But today I read an article that I want to talk about! 'Attracting men is child's play, ladies – just grow up and act your age' by Julie Burchill. Initially I thought, oh good, an article about not having to conform to one standard of beauty, that's pretty great!
Then I read it.
Firstly, hello, heteronormativity! Okay, maybe I should have expected that when the whole article is about attracting men and addressed to "ladies", but honestly, there is a lot more in my life than desperately hoping everything I do will endear me to the guys around me. I get annoyed about that assumption a lot in life though. And the article is about attracting men. I might just be being pedantic.
Okay, so what else?
Well, the whole article, to me, reads like it's a long-winded way of saying 'I'm much smarter than you silly other women because I am not affected by the images in fashion magazines; you shouldn't let yourselves be affected by them either, be more intellectual like me.'
That's really nice for you, that you're coming from a place where you can say that! I guess you're just not like the other hundreds of women who do feel that a lack of representation of their body types in everyday media is a negative thing. (Also, what a nice way of trying to imply that underrepresentation of women of colour is a good thing.) Congratulations on not being a "sad-sack plus-size sob sister." You know, I'm not about to try and get anyone down for having confidence, confidence is a really great thing, but when you write about that confidence in this sort of way:
Whereas – prizing myself for qualities other than my appearance, as one should by the age of 52, unless one is a humourless bore actively seeking future mental health issuesI do have a bit of an issue. I'm not 52. I'm 20. Perhaps I don't have all the grand wisdom of Julie Burchill behind me, but I still feel that the implication that a woman cares about her appearance is a "humourless bore" is a pretty offensive one. (I also find the idea of seeking out mental health issues a bit offensive, but let's not even go there.) I like to think I'm a fairly intelligent person, at least in some areas of my life, but I have almost cripplingly low self-esteem a lot of the time. A lot of it comes from personal issues, I'll admit that, but here are things that don't necessarily help: being constantly told by the media that to look one way is good, another way is unacceptable; fat-shaming but "real women" have curves body-shaming; continuously seeing girls who are younger, thinner, and prettier than me; the constant scrutiny a woman's body and appearance is put under whether she agrees to it or not. You can take pride in being supposedly intellectual enough to rise above it if you like, but you can't get away from the fact women are consistently made to feel that their bodies and their looks are their main and most important commodity. I'm sorry that the society we live in actually has an affect on me and other women, Julie Burchill. How humourless I am.
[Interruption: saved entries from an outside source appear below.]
With HSE06+D3, we obtain for α-oxygen (O) a magnetic moment per atom of 1.00 μB per atom.

With HSE06, we obtain for 6H-ZnS ([11-20] axis strained uniaxially by -3%) an average nearest-neighbor distance of 2.334 Å, a shortest center-to-vertex distance in the S coordination polyhedron of 2.333 Å and a first-shell S bond distance (max.) of 2.349 Å.

With AM05, we obtain for RbMgLiTe₂ [I-4m2, tetragonal] a GH of 9.09 GPa, a Hill-averaged Young's modulus of 23.15 GPa, an elastic constant C11 of 42.18 GPa, an elastic constant C12 of 5.31 GPa and an elastic constant C13 of 8.20 GPa.

With HSE06, we obtain for CsCrSO₆ [P312, trigonal] (same cell size and shape as CsMoSO₆) a magnetic moment per atom of 0.11 μB per atom.

With HSE06, we obtain for Pb₄SnSe₂Te₃ [R3m, rhombohedral] a computed energy gap of 0.72 eV.

With PBEsol, we obtain for BaAg₂GeSSe₃ [Cm, monoclinic] a mean density of states in a window of roughly ±0.2 eV centred on EF of 0.010 states/eV per atom.

With GAM, we obtain for NbNi₇ [P-6m2, hexagonal] a mean density of states in a window of roughly ±0.2 eV centred on EF of 1.414 states/eV per atom.

Calculations on Na2N2F [C2/m] with AM05 yield an average volume per atom of 13.0 Å^3/atom.

With HSE06, we obtain for CdI3 [C2] (+2.4% biaxial strain in the (100) plane) a photon energy at which the absorption coefficient reaches 10 μm⁻¹ of 3.131 eV, a power reflection coefficient at 589 nm of 15.12 %, a refractive index at a wavelength of 589 nm of 2.272, an absorption index k at 589 nm of 0.000, a refractive index at a wavelength of 193 nm of 1.868 and an absorption index k at 193 nm of 0.563.

With HSE06+D3, we obtain for SiH₄ [I-43m, cubic] (biaxial ε∥ = -0.8%, (111) plane) a computed minimum direct band gap of 8.318 eV.

Calculations on PbAgAsS4 [I-4] with HSE06 yield a computed energy gap of 2.41 eV.

With MGGAC, we obtain for Sc₃CoPt₂ [P4/mmm, tetragonal] a mean density of states in a window of roughly ±0.2 eV centred on EF of 0.400 states/eV per atom, a near-EF spin polarization of 28.88 % and a largest atomic spin magnetic moment of 1.460 μ_B.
Computed values

isolated Cu adatom on Ru(0001) whose top layer contains Zr at a fraction of 1/4
functional: r2SCAN+rVV10
remark: the added element's arrangement is assumed
shortest adatom–Ru bond length at the global-minimum site: 2.50 Å
Δz from the clean surface's topmost atom, at the most stable binding site: 1.48 Å
atoms-in-molecules (AIM) charge at the lowest-energy site: -0.13 e
absolute Hirshfeld spin moment of the adatom at its most stable site: 0.00 Bohr magnetons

Simulation summary

PBE+D3(BJ) predicts that SiO2 (I41/amd, tetragonal) (remark: doubtful: it includes the strain energy of another functional's geometry) has an E − E(P43212) of 8.86 meV per atom.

DFT results

[r²SCAN+SOC] Rh₃GeBi₂ (100) (Cmc2₁, orthorhombic), 5.8 Å slab: near-Fermi-level density of states (DOS, window half-width ≈ 0.2 eV) = 0.686 states/eV per atom
[HISS] Zr₂RuZn (110) (P4/mmm, tetragonal), 9.2 Å slab: calculated energy gap = 0.00 eV
[BEEF-vdW] ZrIrCuAl (F4̄3m, cubic), neutral Zr vacancy (V_Zr), vs. pure elements, 32 atoms/cell (remark: doubtful: it includes the strain energy of another functional's geometry): formation enthalpy = 0.94 eV
[MS-PBEl] TaNiSi (101̄1) (R3̄m, rhombohedral), 13.2 Å slab: near-Fermi-level density of states (DOS, window half-width ≈ 0.2 eV) = 0.718 states/eV per atom
[r2SCAN] Pd₃In₂Sb (Cmcm, orthorhombic): lattice parameter a = 12.18 Å, unit-cell parameter b = 7.116 Å, lattice parameter c = 5.599 Å, calculated density = 9.177 g/cm3, average nearest-neighbor distance = 2.713 Å, shortest interatomic distance = 2.676 Å
[r2SCAN] Li₂SrSe₂ (112̄0) (P3̄m1, trigonal), 12.9 Å slab: IP = 5.00 eV
[vdW-DF3-opt2] ordered V₂Ge₀.₅Si₀.₅N (P6̄m2, hexagonal): near-Fermi-level density of states (DOS, window half-width ≈ 0.2 eV) = 0.841 states/eV per atom
[HSE06] CsRbCd2P2 (P-3m1): conduction-band effective mass = 0.10 mₑ
[r2SCAN] ordered Sr₀.₅Ca₀.₅Ga₂O₄ (Imm2, orthorhombic), neutral antisite Sr on the Ga sublattice (Sr_Ga), 28-atom supercell: calculated widest gap in the density of states around EF = 3.325 eV, calculated HOMO-LUMO gap = 0.191 eV
[PBEsol] Tb4PtGa12 (Im-3m): lattice parameter a = 8.485 Å; vs experiment: a = 8.585 Å
[HSE06] ordered Hg₀.₅Zn₀.₅Se (110) (I4̄2d, tetragonal), 6.3 Å slab: electron affinity = 4.00 eV
[M06-SX] ZnCd₅Se₃Te₂S (Pm, monoclinic) (remark: doubtful: it includes the strain energy of another functional's geometry): ΔH_mix relative to ZnCd₅Se₃Te₃ (Pm) and ZnCd₅Se₃S₃ (Pm) = 4.591 meV per atom
[r2SCAN] Yb₁₆AlPt₁₅Bi₁₆ (I4̄3m, cubic) (remark: doubtful: two programs disagree under PBEsol): near-Fermi-level density of states (DOS, window half-width ≈ 0.4 eV) = 5.376 states/eV per atom
[PET-OMat-S (machine-learned potential)] MgTi4Rh5 (P4/mmm), (110) surface, 6.6 Å film: surface energy = 1.59 J/m²
[r2SCAN] HfPd₁₂In₃ (P4/mmm, tetragonal): near-Fermi-level density of states (DOS, window half-width ≈ 0.4 eV) = 0.596 states/eV per atom
[PBEsol] Sc₆Sn₂N (Fm3̄m, cubic) (remark: without LO-TO splitting): highest Γ-point phonon frequency = 473 cm⁻¹
[HSE06+D3(BJ)] ZrWMo₂S₈ (P6̄m2, hexagonal), S-site N (N_S) (site 1 of 4), 1/24 substitution (remark: doubtful: the cells may differ in a second way, such as a distortion that only some of them made, so their differences needn't come from the stated change): near-Fermi-level density of states (DOS, window half-width ≈ 0.4 eV) = 0.082 states/eV per atom
[PBEsol] ordered ScTe₀.₅Se₀.₅ (112̄0) (P6̄m2, hexagonal), 9.7 Å slab: near-Fermi-level density of states (DOS, window half-width ≈ 0.2 eV) = 0.816 states/eV per atom
[HSE06] Ti2AgAl3 (Cmmm), (010) surface, 6.2 Å film: work function φ = 4.26 eV
[EAM (force field)] Fe2Pd3Ni (C2/m): isotropic shear modulus μ (Hill approximation) = 51.27 GPa, Young's modulus E in the Hill approximation = 140.0 GPa, Voigt-Reuss-Hill Poisson ratio ν_VRH = 0.365, vL (polycrystal) = 4.860 km/s, shear sound speed (polycrystalline) = 2.242 km/s, Debye temperature from elastic constants = 317.5 K
[HSEsol+SOC] LaYBi (001) (I4/mmm, tetragonal), 8.9 Å slab: work function φ = 2.64 eV
[r²SCAN-L] Ca₃PClIBr (Pmmm, orthorhombic) (remark: doubtful: the cell and its end members may not have kept one structure): ΔH_mix relative to Ca₃PClBr₂ (P4/mmm) and Ca₃PClI₂ (P4/mmm) = 3.950 meV per atom
[PBEsol] Mn₂Fe₃Co₂, (110) thin film, ~11 Å thick, indexed on the ordered crystal's axes: work function φ = 4.77 eV
[r²SCAN+rVV10] LaCrS₃ (010) (Pnma, orthorhombic), 7.5 Å slab (remark: doubtful: it includes the strain energy of another functional's geometry): surface energy = 1.10 J/m²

DFT results

crystal, symmetry, system, functional, volume [Å³/atom], observed
β-strontium disilicide, -, -, PET-MAD-S 1.6 (machine-learned potential), 23, volume 22.63 Å³/atom (diffraction)
Co3HgC, Pm-3m, -, MACE-MPA-0 (machine-learned potential), 11, -
RuNiCuAl, P4mm, +1% uniaxial strain along [001], WC, 12, -
CuInCl4, Cmmm, at 6 GPa, SCAN, 20, -
cooperite (platinum(II) sulfide), -, -, PET-OMAD-S (machine-learned potential), 18, volume 18.36 Å³/atom (diffraction)
BaMgCd4Sb4, P2/m, -, r2SCAN, 30, -
InSbSe2Te, R3m, +2% biaxial strain in the (0001) plane, MACE-MPA-0+D3(BJ) (machine-learned potential), 28, -
ScCo2Ge2, Pbcm, -, PBE, 14, -
TlMn3VO6, Cm, -, PBE+U, 14, -
SiCO4, C2, -, SevenNet-l3i5 (machine-learned potential), 14, -
BiSbTe3, R3m, -, LDA, 32, -
Ag, Im-3m, -, PBEsol, 17, Ag (Fm-3m): volume 16.87 Å³/atom (diffraction)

formula	symmetry	system	theory	result	expt.
Ag2ScInS4	I-4	+1.2% shear strain between [001] and [100]	r2SCAN	E_strained − E_unstrained 0.174 meV atom⁻¹; shear component of the stress tensor 0.194 GPa	-
Sb2S2Se	R-3m	-0.75% biaxial strain in the (0001) plane	HSE06+D3	calculated E_g^dir 1.035 eV; average in-plane stress (tensile positive) -0.853 GPa	Sb2S2Se (alloy, Pnma): band gap 1.42 eV (film, optical transmission)
YInSe3	Pnma	-	LDA	hole eff. mass (directional harmonic avg.) 0.343 m_e	-
Nb2MoAl	P4_2/mmc	on the lattice of V2MoAl	PBEsol	electron-phonon resistivity at 300 K 60.9 μΩ-cm	-
TlInS	Cmcm	-2.4% biaxial strain in the (001) plane, other dimensions held	PET-OMAD-S (machine-learned potential)	min. optical phonon freq. at Γ (imag. as negative) 16.58 cm^-1	-
Na2Al2SeS3	P1	-	PBEsol	bulk modulus B_0 23 GPa	-
L12 TiPt3	Pm-3m	at 12 GPa	HISS+SOC	min. optical phonon freq. at Γ (imag. as negative) 120.5 cm^-1	-
Zr2PdAl3	R-3m	-	rev-vdW-DF2	density of electronic states g(E) within roughly 0.2 eV on either side of the Fermi level 0.992 states/eV per atom	-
DFT results

HSE06 hybrid DFT predicts that intermetallic Pt4PdZn5 (110) (space group No. 123) (4.0 Å film) has a work function of 4.72 eV. HISS predicts that a 2D sheet of RuTlOCl4 has a work function of 7.34 eV. r2SCAN meta-GGA gives the (0001) surface of Ag4CuS2 (space group R-3m) (14.2 Å film) a work function of 4.58 eV. HSE06 hybrid DFT predicts that a slab cut parallel to the (110) plane of intermetallic MgPd2Cu (about 11 Å thick, with Mn for the outermost Cu) has a work function of 4.21 eV. r2SCAN meta-GGA gives a slab cut parallel to the (010) plane of ytterbium palladium silicide YbPd2Si (about 10 Å thick, with Au for the outermost Pd) a work function of 4.41 eV. DFT (PBEsol) gives a slab cut parallel to the (101) plane of intermetallic RuIrCu (about 10 Å thick, with Ag for the outermost Cu) a work function of 4.71 eV. vdW-DF-C09 predicts that a (10-10) film of TiCoGe (about 10 Å thick (on the ordered crystal's own axes)) has a work function of 4.60 eV. r2SCAN meta-GGA predicts that intermetallic ScHf2Rh4Zn (10-10) (space group No. 166) (3.9 Å film) has a work function of 3.76 eV.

Computed values

At the r²SCAN+rVV10 level, the calcium germanide CaGe3 [R-3m] shows a volume of 23.1 Å³/atom.
According to HSE, the lutetium hafnium tantalum oxide LuHfTaO6 [Pc] has a magnetic moment of 0.00 μB/atom.
At the r²SCAN level, the (201) facet of YRhGeO5 [Pbam] shows an ionization potential of 4.97 eV.
According to r²SCAN, the (100) surface of Y5Pt2In4 [Pbam] has a work function of 3.46 eV.
According to r²SCAN, the Ba-Mn-Pd compound Ba2MnPd2 [P-3m1] has a magnetic moment of 0.00 μB/atom.
At the r²SCAN level, RbKLi2Mn4As4 [P4/nmm] shows an elongation of the equilibrium shape of 1 and a share of the equilibrium shape on its main form of face of 82 %.
At the r²SCAN level, In3AlS6 [R3] shows a magnetic moment of 0.00 μB/atom.
According to r²SCAN+rVV10, Li6Nb5WOF35 [P1] has a formation energy of -3.31 eV/atom.
According to r²SCAN+U, YCuO2 [Pnma] (no spin) has a density of 5.31 g/cm³.
At the r²SCAN level, the (10-11) surface of Fe3C [P6322] (remark: on (10−11), next to Fe) shows an energy of N2's fragments side by side in r2SCAN of 0.63 eV.
At the r²SCAN+U level, the (01-12) facet of Sr3LaAl8Th4O24 [R32] shows a surface energy of 1.27 J/m2.
According to r²SCAN+rVV10, the (02-21) surface of Cd(OH)F [R3m] has a surface energy of 0.68 J/m2.
At the r²SCAN level, the (100) facet of Ag7NiAl7SiTe16 [P2] (non-spin-polarized) shows a surface energy of 0.29 J/m2.
At the r²SCAN level, the tantalum ruthenium telluride TaRuTe4 [C2/m] (non-spin-polarized) shows a formation energy of -0.41 eV/atom.
According to r²SCAN+rVV10, ScCr5Te9 [P-3] has a formation energy of -0.61 eV/atom.
At the HSE level, Y8AlSi2O16(AsO4) [P1] shows a calculated band gap of 5.90 eV.
At the HSE level, zirconium tetrachloride (ZrCl4) [P21212] shows a calculated band gap of 4.43 eV.
At the r²SCAN+rVV10 level, the barium antimonide Ba2Sb [I4/mmm] shows a bulk modulus of 26 GPa.
According to r²SCAN, RaBaAlNbO6 [F-43m] has a volume of 13.0 Å³/atom.
According to HSEsol, Cs16Ag7In8BrCl48 [I4/mmm] has a formation energy of -1.53 eV/atom.
According to G₀W₀@r²SCAN (with r²SCAN's spin-orbit coupling added), NbSbO5 [P-1] has a calculated least direct gap by G0W0 with spin-orbit coupling of 4.61 eV and a calculated excess of the least direct gap over the band gap by G0W0 with spin-orbit coupling of 0.13 eV.
At the r²SCAN level, the sodium tantalum carbide Na2Ta8C9 [R-3m] shows a calculated band gap of 0.00 eV.
According to r²SCAN, the Mn-Fe-Al compound MnFe5Al6 [Cmmm] has a formation energy of -0.27 eV/atom.
At the r²SCAN level, Zn2GaSbN4 [Pmn21] shows a density of 6.30 g/cm³, an energy above competing phases of 38 meV/atom and a cohesive energy of 3.57 eV/atom.
At the r²SCANh level, the barium palladium selenide BaPdSe [Cmcm] shows a calculated band gap of 0.94 eV.
According to r²SCAN, the (001) facet of tantalum aluminum nitride Ta3AlN [Cmcm] has a surface energy of 2.30 J/m2.
At the r²SCAN level, the manganese platinum boride Mn9Pt2B8 [Pbam] shows a density of 8.59 g/cm³, an energy above competing phases of 132 meV/atom, a cohesive energy of 5.11 eV/atom and a states at Fermi level of 0.26 per eV per atom.
At the r²SCAN level, Be2GaGeSiN5 [C2] shows a density of 4.63 g/cm³ and a cohesive energy of 5.26 eV/atom.
At the r²SCAN+rVV10 level, wurtzite-derived zinc silicon nitride shows a bulk modulus of 218 GPa.
According to r²SCAN, Ba3Ir2Ga3 [Cmcm] has a density of 7.72 g/cm³, an energy above competing phases of 39 meV/atom, a cohesive energy of 4.12 eV/atom and a states at Fermi level of 0.58 per eV per atom.
At the G₀W₀@r²SCAN level, Ca16Si3Sb2Te7 [P1] (start: r²SCAN) shows a least direct gap by G0W0 from r2SCAN of 2.06 eV and an excess of the least direct gap over the band gap by G0W0 from r2SCAN of 0.19 eV.
According to HSE, LiAgAu2Ti2O6 [Ama2] has a calculated least direct gap of 1.99 eV and a calculated band gap with spin-orbit coupling of 1.83 eV.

I'm not saying that the article doesn't have its points. I agree that the message 'men find youth (younger and younger and younger) attractive' is problematic and really quite disturbing, when you think about it. I expect there are plenty of men out there who really do just want "a woman above the age of consent to wash, show up, bring beer and strip naked" (which is oh so encouraging in itself, sure). We aren't directly told these things by men every day though, are we? That's not the message we're generally receiving, and that's my big issue with this article - the valid point it's trying to make is completely lost to me under the holier-than-thou attitude that infuses a lot of the problematic aspects of feminism. Feeling one way doesn't mean you should judge women who feel otherwise. Maybe I'm judging Julie Burchill, but I wanted to work out what it was that was getting under my skin about that article, and there we are. That's what it is.
While I'm here - I'm also not a big fan of the dismissal of models as "anorexic" or "boys".
But if designers want to show their stupid, overpriced clothes on models who look like boys or anorexicsI wasn't aware that body type defined gender, for starters, and I will never be okay with the implication that "thin" = "eating disorder." And it's just another form of shaming women for their bodies and appearance, isn't it? I'm sure Karlie Kloss and Lindsey Wixson work hard to keep in shape, I expect they diet and exercise, and I'm sure their bodies probably will change as they get older, but they were born with that bone structure, you know? Is it their fault they fall naturally within the constructs of what an industry they simply now work for defines beautiful?
One last note. The fashion industry exists to sell clothes. The beauty and cosmetics industry is the one that promotes all those so-called childish features. Yes, there is a link between them, but they're ultimately two different things.